What you need to do: What is needed is an exact copy of the lines from the one containing "Ti 4.366 2.1 -4.358" through the last line of the entries below, both included.

Supplied data:
Relaxed structures: Ti8C4O3

In Ti8C4O3, one C atom in 8 (site 3 of 3) was replaced by Si, S or Ge. All runs used one cell of 30 atoms, in which the atoms and the lattice relaxed.

Ti8C4O3 (C2/m), relaxed in r2SCAN:
{"group": "C2/m", "cell": {"a": 8.569, "b": 8.603, "c": 6.043, "beta": 134.84}, "sites": [["C", "2a", 0, 0, 0], ["C", "2d", 0, 0.5, 0.5], ["C", "4e", 0.25, 0.25, 0], ["O", "2b", 0, 0.5, 0], ["O", "4f", 0.25, 0.25, 0.5], ["Ti", "4g", 0, 0.2374, 0], ["Ti", "4h", 0, 0.2584, 0.5], ["Ti", "4i", 0.243, 0.5, 0.9886], ["Ti", "4i", 0.2488, 0.5, 0.515]]}

Ti8C4O3 (C2/m), relaxed in PBEsol:
{"group": "C2/m", "cell": {"a": 8.503, "b": 8.533, "c": 6.001, "beta": 134.83}, "sites": [["C", "2a", 0, 0, 0], ["C", "2d", 0, 0.5, 0.5], ["C", "4e", 0.25, 0.25, 0], ["O", "2b", 0, 0.5, 0], ["O", "4f", 0.25, 0.25, 0.5], ["Ti", "4g", 0, 0.2394, 0], ["Ti", "4h", 0, 0.2579, 0.5], ["Ti", "4i", 0.2436, 0.5, 0.9892], ["Ti", "4i", 0.2477, 0.5, 0.5125]]}

Ti8C4O3 (C2/m), relaxed in HSE06:
{"group": "C2/m", "cell": {"a": 8.523, "b": 8.561, "c": 6.013, "beta": 134.81}, "sites": [["C", "2a", 0, 0, 0], ["C", "2d", 0, 0.5, 0.5], ["C", "4f", 0.25, 0.25, 0.5], ["O", "2b", 0, 0.5, 0], ["O", "4e", 0.25, 0.25, 0], ["Ti", "4g", 0, 0.2359, 0], ["Ti", "4h", 0, 0.2597, 0.5], ["Ti", "4i", 0.2416, 0.5, 0.4962], ["Ti", "4i", 0.2487, 0.5, 0.9803]]}

Si substituting for C (site 3 of 3) in Ti8C4O3 (C2/m), 1 in 8, relaxed in r2SCAN:
30
Lattice="-0.0242 -4.3439 -4.3249 -0.0195 4.4019 -4.3831 8.6952 0.0047 0.0032" pbc="T T T"
Ti 0.054 0.042 -6.606
C 2.141 0.045 -6.53
Ti 4.228 0.047 -6.455
O 4.351 2.233 -6.517
O 8.622 2.2 -6.508
Ti 2.157 2.134 -6.41
Ti 4.49 -2.019 -4.353
C 4.351 0.043 -4.36
O 8.633 0.086 -4.379
Ti 2.128 0.164 -4.423
Ti 4.366 2.1 -4.358
C 2.153 2.217 -4.368
C 6.501 2.219 -4.366
Ti 8.635 2.338 -4.374
O 4.369 4.352 -4.353
C 8.651 4.395 -4.372
Ti 8.506 -2.289 -4.321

Task solution:
Ti 4.366 2.1 -4.358
C 2.153 2.217 -4.368
C 6.501 2.219 -4.366
Ti 8.635 2.338 -4.374
O 4.369 4.352 -4.353
C 8.651 4.395 -4.372
Ti 8.506 -2.289 -4.321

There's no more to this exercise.